Let us start with common or ordinary shares. In the broadest definition these are usually voting shares representing proportional ownership of the firm and they sometimes pay dividends.
Because they represent the ultimate ownership of the company, they are usually last in line if the company goes into liquidation. Employees, creditors and bondholders have priority. Common shares are usually the top choice for investors looking to participate in the growth of the business.
Preferred, or preference, shares bear the name because of the advantages they offer the holder:
• Seniority to common (or ordinary) shares
An advantage in the event of liquidation, although the shares are subordinate to bonds in this event.
• Pay-established dividends.
Attractive to investors seeking an income vehicle.
Preferred dividends must be paid before common stock dividends.
Should the firm cease paying dividends, it cannot resume paying dividends on common shares until the preferred shareholders have all been paid their total dividends in arrears.
Unlike bonds, many preferred shares are listed securities. This benefits retail investors seeking to sell small positions. If the shares are thinly traded, spreads could be an issue.
• Tax Treatment
In the US, preferred dividends are taxed at 15 per cent for most investors and 20 per cent for those in the top marginal bracket. Income from bonds is considered interest and is taxed at the holder’s tax rate, which can be as high as 39.6 per cent. UK taxation varies between 10 per cent to 42.5 per cent although the UK taxpayer receives a tax credit representing 10 per cent of the dividend amount.

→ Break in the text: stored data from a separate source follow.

formula  space group  system  method  remark  result
PdRu6Sn4  P3m1, trigonal  at a pressure of 9 GPa  r2SCAN  -  average DOS within approximately ±0.4 eV of the Fermi level 0.695 states/eV per atom; spin polarization near the Fermi level -13.40 %; highest spin moment of any atom 1.378 μB
La2CoPt3Ge4  P-4m2, tetragonal  AFM, alternating (100) planes  r2SCAN  -  average DOS within approximately ±0.4 eV of the Fermi level 0.492 states/eV per atom; highest spin moment of any atom 1.498 μB
Ta6MoW4Ru  Imm2, orthorhombic  -  PBEsol  -  average DOS within approximately ±0.4 eV of the Fermi level 0.544 states/eV per atom
MnRu2Li  R-3m  at 3 GPa  PBEsol  -  average DOS within approximately ±0.4 eV of the Fermi level 1.016 states/eV per atom; highest spin moment of any atom 1.373 μB
Zr4Pt7Ge6  Im-3m, cubic  -  TPSS  -  average DOS within approximately ±0.4 eV of the Fermi level 0.727 states/eV per atom
Ba2Au6Tl5In  Pm, monoclinic  -  OFR2  -  average DOS within approximately ±0.4 eV of the Fermi level 0.399 states/eV per atom
Ir3Cd7  Im-3m, cubic  -1.5% (111) biaxial strain, out-of-plane dimension fixed  r2SCAN  -  average DOS within approximately ±0.4 eV of the Fermi level 0.469 states/eV per atom; total energy per atom referenced to zero strain 6.670 meV atom⁻¹; ⟨σ∥⟩ (tension positive) -3.019 GPa
LaAg3O4  Pm-3n, cubic  -  AM05  -  average DOS within approximately ±0.4 eV of the Fermi level 0.336 states/eV per atom
AuIn2  Pnma, orthorhombic  -1% equibiaxial strain in (001)  OFR2  -  average DOS within approximately ±0.4 eV of the Fermi level 0.395 states/eV per atom
WCr2PtC  P4/mmm, tetragonal  -  r2SCAN  -  average DOS within approximately ±0.4 eV of the Fermi level 0.680 states/eV per atom; G_Hill 140.5 GPa; aggregate Young's modulus Y (VRH) 348.8 GPa; highest spin moment of any atom 1.877 μB; Poisson's ratio (Voigt–Reuss–Hill average) 0.241; vL (polycrystal) 5.638 km s⁻¹
Sn5S6Te4  P3m1, trigonal  +1.6% (0001) biaxial strain, out-of-plane dimension fixed  rev-vdW-DF2  -  average DOS within approximately ±0.4 eV of the Fermi level 0.384 states/eV per atom; ⟨σ∥⟩ (tension positive) 1.499 GPa
NbSi  Amm2, orthorhombic  -  PBEsol  -  average DOS within approximately ±0.4 eV of the Fermi level 0.438 states/eV per atom; relative energy vs. the Cmmm polymorph -19.96 meV atom⁻¹
Co5Pb  Cmmm, orthorhombic  nonmagnetic calculation  r2SCAN  -  average DOS within approximately ±0.4 eV of the Fermi level 1.887 states/eV per atom; energy difference ΔE relative to the calculation started from ferromagnetic (FM) order 433.6 meV per Co atom
LaY2ScP4  P2/m  -  r2SCAN  -  average DOS within approximately ±0.4 eV of the Fermi level 0.096 states/eV per atom
ZrMoSn2S8  C2/m  +2.4% uniaxial strain along [100]  rMGGAC  -  average DOS within approximately ±0.4 eV of the Fermi level 0.434 states/eV per atom
MnCdZn2  I4/mmm, tetragonal  -  LDA  -  average DOS within approximately ±0.4 eV of the Fermi level 0.491 states/eV per atom; G_Hill 39.36 GPa; aggregate Young's modulus Y (VRH) 105.3 GPa; Γ-point frequency of the computational cell's topmost phonon branch 216.8 cm-1; highest spin moment of any atom 3.175 μB; magnetocrystalline anisotropy energy (positive for an easy axis) -0.017 meV atom⁻¹
In5Te6  C2/m  -4.5% biaxial strain in the (010) plane  r2SCAN+rVV10+SOC  -  average DOS within approximately ±0.4 eV of the Fermi level 0.271 states/eV per atom; total energy per atom referenced to zero strain 31.59 meV atom⁻¹; ⟨σ∥⟩ (tension positive) -3.917 GPa
Nb2Mn3Pd  P63/mmc  -  HISS  doubtful: it relaxed to a cell whose proportions differ from the given one's by over 8%  average DOS within approximately ±0.4 eV of the Fermi level 0.534 states/eV per atom
Zr10CrW  P-1, triclinic  -  HISS  -  average DOS within approximately ±0.4 eV of the Fermi level 0.915 states/eV per atom
Sr2HfAsO6  P2_1/c, monoclinic  -  PBEsol  -  average DOS within approximately ±0.4 eV of the Fermi level 0.186 states/eV per atom
Zr6MnAu  Fmmm, orthorhombic  -  v2-sregTM  -  average DOS within approximately ±0.4 eV of the Fermi level 1.070 states/eV per atom
In4GaAlN3As3  Cm, monoclinic  -  optB88-vdW  -  average DOS within approximately ±0.4 eV of the Fermi level 0.172 states/eV per atom
NpNi2Si2  I4/mmm  +2.25% biaxial strain in the (110) plane, other dimensions held  r2SCAN  -  average DOS within approximately ±0.4 eV of the Fermi level 0.950 states/eV per atom; spin polarization near the Fermi level -2.02 %
Ti7Si4  R-3m, rhombohedral  -  PBEsol  -  average DOS within approximately ±0.4 eV of the Fermi level 0.964 states/eV per atom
Simulation summary

* stannite Cu2HgGeS4 [I-42m]: revPBE0 computed widest gap near the Fermi level 1.789 eV, computed gap between filled and empty levels 1.789 eV [experimental value: Cu2HgGeS4 (high-temperature orthorhombic, Pmn21): band gap 1.6 eV]
* lanthanum lutetium scandium oxide (LaLuSc2O6) [Imm2], Sc-site Mg, 1/6 substitution: DD-r2SCANH (remark: doubtful: the run may have ended in a false, metastable or unconverged electronic or spin state) computed widest gap near the Fermi level 5.285 eV, computed gap between filled and empty levels 0.000 eV
* scandium gallium aluminum nitride (ScGa3Al2N6) [R3], N-site O (site 2 of 4), 1/24 substitution: DFT (LDA) computed widest gap near the Fermi level 2.368 eV, computed gap between filled and empty levels 0.000 eV
* Ba2SrB2O6 [C2/m]: DFT-HSE06 computed widest gap near the Fermi level 5.328 eV, computed gap between filled and empty levels 5.328 eV
* La2Zr2O7 [Fd-3m]: MVS computed widest gap near the Fermi level 4.720 eV, computed gap between filled and empty levels 4.720 eV
* potassium sodium indium arsenide (K2NaInAs2) [C2/c]: DFT-PBEsol computed widest gap near the Fermi level 0.669 eV, computed gap between filled and empty levels 0.669 eV
* potassium niobium oxide (KNbO3) [P4mm]: WC computed widest gap near the Fermi level 1.563 eV, computed gap between filled and empty levels 1.563 eV
* ordered In0.2Al0.8P [I-4m2], In-site Sn, 1/5 substitution: DFT-HSE06 computed widest gap near the Fermi level 2.171 eV, computed gap between filled and empty levels 0.000 eV
* Bi2MoO6 [P42/mnm]: DFT-PBEsol computed widest gap near the Fermi level 0.838 eV, computed gap between filled and empty levels 0.838 eV [experimental value: Bi2MoO6 (Pca21): optical gap 2.66 eV (powder, microspheres, Tauc plot)]
* Cd2 S3 Se2 Zn3 [R3m], Cd-site Al (next to 4 S), with 25% aluminum: AM05 (remark: doubtful) computed widest gap near the Fermi level 0.273 eV
* gallium tantalum oxide (GaTaO4) [Cmmm], O-site S (next to 1 Ga and 2 Ta), 1/16 substitution: DD-r2SCANH computed widest gap near the Fermi level 3.790 eV, computed gap between filled and empty levels 3.790 eV [experimental value: undoped GaTaO4 (P2/c): band gap 4.61 eV (powder, diffuse reflectance)]
* Hf2Zr2S7Se [P3m1]: r2SCAN-L computed widest gap near the Fermi level 0.710 eV, computed gap between filled and empty levels 0.710 eV
* Al1 B1 P2 [Pmn21]: DFT-PBEsol computed widest gap near the Fermi level 0.380 eV, computed gap between filled and empty levels 0.380 eV
* Ge1 Te4 Zn2 [I-42m], neutral Ge-site vacancy, 35-site supercell: DFT-r2SCAN computed widest gap near the Fermi level 1.011 eV, computed gap between filled and empty levels 1.011 eV
* silver iron tin selenide (Ag2FeSnSe4) [Pmn21], Sn-site Pb, 1/4 substitution: DFT-HSE06 computed widest gap near the Fermi level 0.862 eV, computed gap between filled and empty levels 0.862 eV, net spin moment of the cell 0.000 μB, largest spin moment on one atom 3.582 μB
* Cs2PtSSe [Imm2], neutral S-on-Se antisite, 35-atom cell: DSH computed widest gap near the Fermi level 3.061 eV, computed gap between filled and empty levels 3.061 eV
* Rh2O3(II)-type Fe2O3: M08-SO computed widest gap near the Fermi level 6.138 eV, computed gap between filled and empty levels 6.138 eV, largest spin moment on one atom 4.392 μB [experimental value: Fe2O3 (α): band gap 2.2 eV (n-type); Fe2O3 (α, corundum, R-3c): ordered moment 5 μB (for Fe)]
* K2HgGeI6 [R3], Cl substituting for I (next to 1 Ge), 1 in 24: DFT-PBEsol (remark: doubtful: it relaxed to a cell whose proportions differ from the given one's by over 8%) computed widest gap near the Fermi level 1.538 eV, computed gap between filled and empty levels 1.538 eV
* y-Y2Si2O7, Y-site Sn, 1/8 substitution: DFT-HSE06 computed widest gap near the Fermi level 2.742 eV, computed gap between filled and empty levels 1.330 eV, net spin moment of the cell 1 μB, largest spin moment on one atom 0.223 μB
* manganese zinc telluride (MnZn3Te4) [P-42m], Te-site Sb, 1/16 substitution: DFT (LDA) (remark: doubtful: the moment doesn't fit the electron count, so bands are partly filled on this k-mesh) computed widest gap near the Fermi level 0.462 eV, computed gap between filled and empty levels 0.000 eV
* barium titanium oxide (BaTiO3) [C2221]: r2SCAN+rVV10 computed widest gap near the Fermi level 2.435 eV, computed gap between filled and empty levels 2.435 eV [experimental value: BaTiO3 (perovskite, P4mm): band gap 3.3 eV (approximate)]
* As1 F1 Hf1 O4 [C2/m], neutral As-site vacancy, 28-site supercell: DFT-PBEsol (remark: doubtful) computed widest gap near the Fermi level 1.762 eV
* As1 Ca1 Se3 [P1], Ca-site Sr (next to 7 Se), with 25% strontium: RS-DDH computed widest gap near the Fermi level 1.931 eV, computed gap between filled and empty levels 1.931 eV
* Ga8 S2 Se5 Te1 [P1], neutral Ga-site vacancy (site 3 of 8), 32-site supercell: r2SCAN+D3(BJ) (remark: doubtful: the moment doesn't fit the electron count, so bands are partly filled on this k-mesh) computed widest gap near the Fermi level 1.044 eV, computed gap between filled and empty levels 0.000 eV
* ordered ZnSe0.75Te0.25 [Pmm2], neutral Te-site vacancy, 32-site supercell: MN12-SX computed widest gap near the Fermi level 2.300 eV, computed gap between filled and empty levels 2.300 eV
* In3GaAl3P7 [Imm2], neutral In vacancy (site 3 of 3), 28-atom cell: vdW-DF3-opt2 computed widest gap near the Fermi level 0.934 eV, computed gap between filled and empty levels 0.000 eV
* gittinsite (CaZrSi2O7), Si-site Ga, 1/6 substitution: DFT-HSE06 computed widest gap near the Fermi level 4.540 eV, computed gap between filled and empty levels 1.968 eV, net spin moment of the cell 1 μB, largest spin moment on one atom 0.780 μB
* RbCl3 [R-3m], F substituting for Cl (2-fold site), 2.08% F: DFT-HSE06 computed widest gap near the Fermi level 3.074 eV, computed gap between filled and empty levels 3.074 eV
* wurtsalt ZnZrN2 [P3m1], N-site Si (6-fold site), 1/18 substitution: MS-B86bl (remark: doubtful) computed widest gap near the Fermi level 0.789 eV
* cadmium mercury zinc selenide (Cd4HgZn3Se8) [P3m1], neutral Zn-on-Cd antisite (site 1 of 4), 48-site supercell: HSE12 computed widest gap near the Fermi level 1.428 eV, computed gap between filled and empty levels 1.428 eV
* Na-Li-La-Bi compound NaLi2LaBi2 [C2/m]: DFT-HSE06 computed widest gap near the Fermi level 0.447 eV, computed gap between filled and empty levels 0.447 eV
* high-pressure UO3: DFT-HSE06 computed widest gap near the Fermi level 3.704 eV, computed gap between filled and empty levels 3.704 eV [experimental value: UO3 (phase not stated): band gap 2.3 eV]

• Callable (or redeemable)
Like bonds, preferred shares often allow the issuer to redeem the shares after several years. This is a major disadvantage for investors seeking to lock in income in a declining rate environment.
Preferred shareholders usually do not share in the capital appreciation potential of common shares. The higher level of income they are collecting is considered compensation.
Common shareholders vote on directors and major shareholder issues. Preferred shareholders do not, except in extraordinary events.
Some preferred shares include an option to exchange the shares for a specified amount of common shares. This allows the holder to participate in the value appreciation if a firm is doing well. Typically, once shareholders have exercised this right they cannot convert back into preferred shares. Convertible bonds offer similar benefits.
Some preferred shares allow the holder to sell the shares back to the issuer at a set price within a specified time period.
• Poison pill protection
In the heyday of hostile takeovers, companies allowed classes of preferred shares to exercise voting rights as a form of ‘shark repellent’. Other features were sometimes built in as potential defences, yet in the UK its use is more restrictive.
Railroads issued the first preferred shares in the US during the 1830s. Today, banks and other financial institutions issue most preferred shares.